- ASSIGNMENT: Word for word, restate the lines from the start of the data down to the line with "Simulation summary", both included.

* * * *

First-principles data

Q: What does HSEsol give for SrCuScSe3 in P21/m?
A: The calculated least direct gap is 1.24 eV, the density is 5.26 g/cm³ and the energy above competing phases is 5 meV/atom.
DFT results

Compound, Symmetry, Method, 400–700 nm absorption cross section per volume of a sphere in water in the small-particle limit [μm²/μm³], 700–1350 nm absorption cross section per volume of a sphere in water in the small-particle limit [μm²/μm³]
Pd5Pt6Zn, Immm, r2SCAN, 13, 2.4
La4Bi4O3S8F, #121, r2SCAN+rVV10, 11, 8.3
Sb5Se8, #216, r2SCAN+rVV10, 6.8, 2.9
VNiRh2, #123, r2SCAN, 6.7, 1.9
Au2Zn3Ga, #26, r2SCAN, 10, 2.3
SrLa3Zn4, #123, r2SCAN, 23, 5.7
SrCu6P2, #123, r2SCAN, 22, 8.8
CaScZn4, #47, r2SCAN, 26, 5.5
Nb3Ru5, #65, r2SCAN, 6.5, 3.2
Zr4TaIn3, I4/mmm, r2SCAN, 12, 3.4
La2PdAg3Sn4, P-4m2, r2SCAN, 19, 6.6
Mg4IrZn, #140, r2SCAN, 23, 4.5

Simulation summary

Q: What does r²SCAN give for tetragonal ZrO2:Ge (P42/nmc, Ge at 6.25% of cations) (+2% biaxial strain relative to the polar phase's (001) plane, lowest-energy orientation for this phase, one Zr30Ge2O64 SQS cell) (remark: not checked against measurements; the tetragonal cell is distorted, and is tetragonal only on average)?
A: The pseudocubic lattice parameter, shortest axis is 5.068 angstrom, the intermediate edge length of the pseudocubic cell is 5.154 angstrom and the length of the longest pseudocubic cell edge is 5.425 angstrom.

Task: estimate the PBEsol result for tetragonal (P42/nmc) Hf0.5Zr0.5O2 with Ge on 6.25% of the cation sites and Ti on 6.25% of the cation sites (stress-free, one quasi-random Hf14Zr14Ge2Ti2O64 cell) (remark: not checked against measurements; the tetragonal cell is distorted, and is tetragonal only on average).
Answer: pseudocubic lattice parameter, shortest axis 5.031 angstrom, intermediate edge length of the pseudocubic cell 5.037 angstrom and length of the longest pseudocubic cell edge 5.205 angstrom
| Formula | Symmetry | Case | Functional | Volume [Å³ per atom] | measured |
|---|---|---|---|---|---|
| C12H12N2Se2 | P-1 | at 3 GPa | HSE06+D3 | 9 | - |
| NaLu2NbO6 | R3 | R3 order with 75% unlike pairs | GGA-PBEsol | 13 | - |
| WSe3O12 | C2 | +1% uniaxial strain along [001] | r²SCAN | 10 | - |
| rock-salt CdS | - | -3% biaxial strain in the (110) plane | GGA-PBEsol | 19 | unstrained CdS (F-43m): volume 24.81 Å³/atom (diffraction) |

GGA-PBE run on ceria (CeO2) in Fm-3m, +3% shear strain between [110] and [001] finished: ε_s = 31.8 [experimental value: unstrained CeO2 (cubic, Fm-3m): static permittivity = 26]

Computed values

[r2SCAN+D3(BJ)] InAlS3 (Cmc21), sheet, 1 layer: theoretical smallest direct gap = 2.806 eV
[hybrid DFT (HSE06)] rhombohedral Sc2CSe(11-20) surface (R3m), 5.6 Å thin film: theoretical smallest direct gap = 1.610 eV
[HISS+SOC] Ga2AlSb3 (P63mc), (10-10) surface, 3.7 Å film: theoretical smallest direct gap = 2.134 eV
[DFT-PBEsol] rhombohedral Ga3AlN2P2(11-20) surface (R3m), 5.3 Å thin film: theoretical smallest direct gap = 0.720 eV
[hybrid DFT (HSE06)] rhombohedral Sr2BiI(11-20) surface (R-3m), 7.3 Å thin film: theoretical smallest direct gap = 0.785 eV
[DFT (LDA)] monoclinic InGaBP3(010) surface (Cm), 3.7 Å thin film: theoretical smallest direct gap = 1.761 eV
[r2SCAN+D3(BJ)] monoclinic Hf2ZrS4Se2 (C2): theoretical smallest direct gap = 1.669 eV
[HSE12s] orthorhombic Hg3Zn2Te5 (Imm2): theoretical smallest direct gap = 0.774 eV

DFT results

SevenNet-0 (machine-learned potential) gives NiPtPb2 in P-3m1 a V/N of 21.3 Å3/atom.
DFT results

r²SCAN+SOC run on Ni2GeS4 (Fd-3m, no. 227), +1.5% biaxial strain in the (001) plane finished: DOS near EF (about ±0.4 eV) = 0.701 states/eV per atom, energy difference ΔE with respect to the unstrained lattice = 1.417 meV per atom, mean in-plane normal stress in the tension-positive convention = 0.885 GPa
PBEsol+SOC run on Cu4Ti3 (I4/mmm, no. 139), -1.2% biaxial strain in the (001) plane finished: DOS near EF (about ±0.2 eV) = 0.520 states/eV per atom, maximum local spin moment = 0.297 μ_B, maximum on-site orbital magnetic moment (absolute value) = 0.003 μ_B [lab value: unstrained Cu4Ti3 (I4/mmm): ordered moment = 0.17 μB (single crystal, for Ti, 5 K, single-crystal neutron diffraction)]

Computed values

r2SCAN molecular dynamics gives the recoil ejection of SiCl from the surface of clean Si(100)-p(2×2) buckled-dimer surface after addition of 3.4 HCl per nm² (kick along the outward normal to the group SiCl as a whole, which has 3 Si-Si bonds to the surface and whose Si lies 1.95 Å below the highest atom, 1.18 nm² cell at 0 K, one trajectory after a recoil of 10.13 eV) a z(9.46 fs) − z(0) for SiCl of 0.52 Å, a z(19.58 fs) − z(0) for SiCl of 1.02 Å, a z(32.64 fs) − z(0) for SiCl of 1.55 Å, a z(47.73 fs) − z(0) for SiCl of 2.05 Å, a z(65.33 fs) − z(0) for SiCl of 2.55 Å and a z(85.13 fs) − z(0) for SiCl of 3.01 Å.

First-principles data

When In3GaB4As6Sb2 [No. 1] is calculated with DFT (r2SCAN), the mean distance from Ga to its 4 nearest neighbours is 2.526 Å.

First-principles data

Task: estimate the vdW-DF2 result for CoCuGe2 (Pmn21).
Answer: calculated bandgap 0.0 eV

Task: estimate the DFT-LDA result for scandium monosulfide (R-3m) (under +3% of biaxial strain in the (111) plane).
Answer: D(E) averaged from about 0.4 eV below to about 0.4 eV above EF 0.573 states/eV per atom

Q: What does GGA-PBEsol give for the (11-20) face of wurtzite beryllium oxide (P63mc) (10.8 Å film)?
A: The electron affinity is 1.3 eV.
In experiments on BeO (P63mc), the electron affinity is 1.5 eV.

Task: estimate the EAM (force field) result for the (010) face of Ta2W3 (Fmmm) (6.8 Å film).
Answer: surface energy per unit area 2.3 J/m2

Q: What does r²SCAN give for the (100) face of MgZnO2 (Cmmm) (15.7 Å film)?
A: The work function φ is 6.0 eV.

Task: estimate the PBE+D3(BJ) result for a sheet of Mg2ZnCl6 (C2/m) (1 layer).
Answer: hole effective mass (harmonic mean over directions) 1.407 m0

Q: What does MACE-MPA-0 (machine-learned potential) give for YInAlGaO6 (R3)?
A: The atomic volume is 11 Å^3/atom.

Q: What does GGA-PBE give for Te substituting for Br in KBr (R-3m) (under -2.4% of biaxial strain in the (111) plane, 1 in 16)?
A: The total spin moment per cell is 1 Bohr magnetons.

Task: estimate the MACE-MPA-0 (machine-learned potential) result for CoVP2 (P63/mmc).
Answer: bulk elastic modulus 197 GPa

Q: What does GGA-PBE give for AlInGa6As8 (Pm)?
A: The E_f is -0.3 eV atom⁻¹.

Q: What does HSE06@PBE give for the Vac_Te⁰ defect in a sheet of InGaSeTe (36-atom cell) (remark: doubtful)?
A: The ionization potential (IP) is 5.5 eV.

Task: estimate the GGA-PBEsol result for the (10-11) face of BaCd2Sb2 (P-3m1) (3.7 Å film).
Answer: surface energy per unit area 0.4 J/m2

- La<sub>2</sub>Rh<sub>4</sub>FeBi<sub>3</sub> [No. 115]: DFT-r2SCAN (remark: not the ground state) net magnetization 0.28 μB/atom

* * * *

- RESPONSE BELOW:
First-principles data

Q: What does HSEsol give for SrCuScSe3 in P21/m?
A: The calculated least direct gap is 1.24 eV, the density is 5.26 g/cm³ and the energy above competing phases is 5 meV/atom.
DFT results

Compound, Symmetry, Method, 400–700 nm absorption cross section per volume of a sphere in water in the small-particle limit [μm²/μm³], 700–1350 nm absorption cross section per volume of a sphere in water in the small-particle limit [μm²/μm³]
Pd5Pt6Zn, Immm, r2SCAN, 13, 2.4
La4Bi4O3S8F, #121, r2SCAN+rVV10, 11, 8.3
Sb5Se8, #216, r2SCAN+rVV10, 6.8, 2.9
VNiRh2, #123, r2SCAN, 6.7, 1.9
Au2Zn3Ga, #26, r2SCAN, 10, 2.3
SrLa3Zn4, #123, r2SCAN, 23, 5.7
SrCu6P2, #123, r2SCAN, 22, 8.8
CaScZn4, #47, r2SCAN, 26, 5.5
Nb3Ru5, #65, r2SCAN, 6.5, 3.2
Zr4TaIn3, I4/mmm, r2SCAN, 12, 3.4
La2PdAg3Sn4, P-4m2, r2SCAN, 19, 6.6
Mg4IrZn, #140, r2SCAN, 23, 4.5

Simulation summary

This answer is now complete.